Each line from the one containing "When GdNi₄Si in" to the end of the records should be copied exactly, and no other line.
- Opening Delimiter -
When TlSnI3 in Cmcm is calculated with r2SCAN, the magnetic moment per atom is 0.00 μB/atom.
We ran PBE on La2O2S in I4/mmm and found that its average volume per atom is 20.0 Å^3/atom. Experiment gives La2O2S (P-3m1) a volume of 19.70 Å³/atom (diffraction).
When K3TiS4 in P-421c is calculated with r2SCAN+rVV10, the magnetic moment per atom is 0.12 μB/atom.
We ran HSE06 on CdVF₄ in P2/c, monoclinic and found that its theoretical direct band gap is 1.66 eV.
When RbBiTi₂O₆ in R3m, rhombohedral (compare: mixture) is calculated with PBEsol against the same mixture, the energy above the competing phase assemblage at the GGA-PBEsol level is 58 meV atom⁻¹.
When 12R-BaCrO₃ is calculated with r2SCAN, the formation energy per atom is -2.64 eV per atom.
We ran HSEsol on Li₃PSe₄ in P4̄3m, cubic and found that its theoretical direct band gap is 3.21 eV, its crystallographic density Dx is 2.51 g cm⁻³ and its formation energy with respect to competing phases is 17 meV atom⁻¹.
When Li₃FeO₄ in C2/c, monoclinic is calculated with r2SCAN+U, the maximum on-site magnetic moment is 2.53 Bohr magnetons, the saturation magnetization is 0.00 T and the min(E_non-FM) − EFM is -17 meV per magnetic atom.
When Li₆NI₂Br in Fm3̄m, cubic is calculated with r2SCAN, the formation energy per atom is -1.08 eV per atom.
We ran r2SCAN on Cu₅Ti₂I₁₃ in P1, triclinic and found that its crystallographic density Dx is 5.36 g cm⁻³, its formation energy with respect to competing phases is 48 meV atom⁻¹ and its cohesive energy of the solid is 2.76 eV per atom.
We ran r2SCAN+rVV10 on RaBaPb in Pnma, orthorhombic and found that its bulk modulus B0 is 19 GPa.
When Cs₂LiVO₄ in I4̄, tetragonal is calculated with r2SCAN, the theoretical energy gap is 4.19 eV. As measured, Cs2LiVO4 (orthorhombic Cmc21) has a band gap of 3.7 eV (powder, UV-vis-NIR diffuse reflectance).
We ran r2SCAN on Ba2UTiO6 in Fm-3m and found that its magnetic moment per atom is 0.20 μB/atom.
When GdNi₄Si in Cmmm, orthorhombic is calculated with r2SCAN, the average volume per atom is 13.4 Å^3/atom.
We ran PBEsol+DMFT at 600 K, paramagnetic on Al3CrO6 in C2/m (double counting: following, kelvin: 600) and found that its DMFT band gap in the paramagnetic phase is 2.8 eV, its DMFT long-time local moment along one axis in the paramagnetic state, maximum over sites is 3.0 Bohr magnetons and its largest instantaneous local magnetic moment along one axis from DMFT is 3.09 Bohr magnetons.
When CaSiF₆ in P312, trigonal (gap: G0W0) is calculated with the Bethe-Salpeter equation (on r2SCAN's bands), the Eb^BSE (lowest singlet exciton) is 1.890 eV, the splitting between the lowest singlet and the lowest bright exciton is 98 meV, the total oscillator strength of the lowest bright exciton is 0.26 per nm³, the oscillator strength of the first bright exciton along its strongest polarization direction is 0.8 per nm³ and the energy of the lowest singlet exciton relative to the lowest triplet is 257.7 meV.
- Closing Delimiter -
**RESULT OF THIS EXERCISE**:
When GdNi₄Si in Cmmm, orthorhombic is calculated with r2SCAN, the average volume per atom is 13.4 Å^3/atom.
We ran PBEsol+DMFT at 600 K, paramagnetic on Al3CrO6 in C2/m (double counting: following, kelvin: 600) and found that its DMFT band gap in the paramagnetic phase is 2.8 eV, its DMFT long-time local moment along one axis in the paramagnetic state, maximum over sites is 3.0 Bohr magnetons and its largest instantaneous local magnetic moment along one axis from DMFT is 3.09 Bohr magnetons.
When CaSiF₆ in P312, trigonal (gap: G0W0) is calculated with the Bethe-Salpeter equation (on r2SCAN's bands), the Eb^BSE (lowest singlet exciton) is 1.890 eV, the splitting between the lowest singlet and the lowest bright exciton is 98 meV, the total oscillator strength of the lowest bright exciton is 0.26 per nm³, the oscillator strength of the first bright exciton along its strongest polarization direction is 0.8 per nm³ and the energy of the lowest singlet exciton relative to the lowest triplet is 257.7 meV.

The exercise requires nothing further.